Employee vs contractor

Employees and independent contractors are treated differently in various regards (e.g., benefits entitlement, tax contributions, leaves, and protection against termination). Employees are entitled to all the statutory benefits and rights covered under the Labour Code, including but not limited to the right to trade unions, the minimum statutory annual leave and wage, maximum working hours weekly, overtime, notice period before termination, and severance payment. Independent contractors, on the other hand, are not entitled to such employment benefits and rights, as they are not covered by the Labour Code. Pension and social security benefits (such as sick and maternity leave) are available to contractors as long as they make voluntarily contributions to them.
Regarding termination, companies need to have a valid and fair reason (which corresponds to a reason explicitly stipulated in the Labour Code) to terminate an employee. But contractors aren’t entitled to any increased protection such as a notice period or severance pay (unless agreed otherwise). Contracts could technically be terminated overnight for any cause if agreed in advance.
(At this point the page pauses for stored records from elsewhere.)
Simulation summary

Task: estimate the SevenNet-l3i5 (machine-learned potential) result for KLaIrO₄ (space group I4mm).
Answer: polycrystalline shear modulus in the Voigt-Reuss-Hill approximation 47.92 GPa, Young's modulus (Voigt–Reuss–Hill average) 127.1 GPa, C11 216.3 GPa, C12 47.97 GPa, C13 82.93 GPa and C33 246.4 GPa

Q: What does GFN1-xTB (tight binding) give for Si (space group C2/m)?
A: The polycrystalline shear modulus in the Voigt-Reuss-Hill approximation is 39.73 GPa, the Young's modulus (Voigt–Reuss–Hill average) is 100.8 GPa, the Poisson's ratio (Voigt–Reuss–Hill average) is 0.269, the Vickers hardness (empirical model) is 6.000 GPa and the polycrystalline longitudinal sound velocity is 7.847 km/s.
In experiments on Si (Fd-3m), the shear modulus is 66.2 GPa, the Poisson's ratio is 0.23 (polycrystal), the microindentation hardness is 1150 kgf/mm² and the longitudinal speed of sound is 8.43 km/s. In experiments on Si (phase not stated), the Young's modulus is 160 GPa (polycrystal, microscale structure).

Most health and safety regulations and employer’s liability are not extended to contractors.

Penalties for Misclassification in the Czech Republic

Companies found guilty of misclassification can be fined between CZK 50,000 and CZK 10,000,000 for the offence, plus be liable for employment income tax, health insurance, and social security contributions for the employee, including a duty of payment of overhead surcharges, related interests, and sanctions.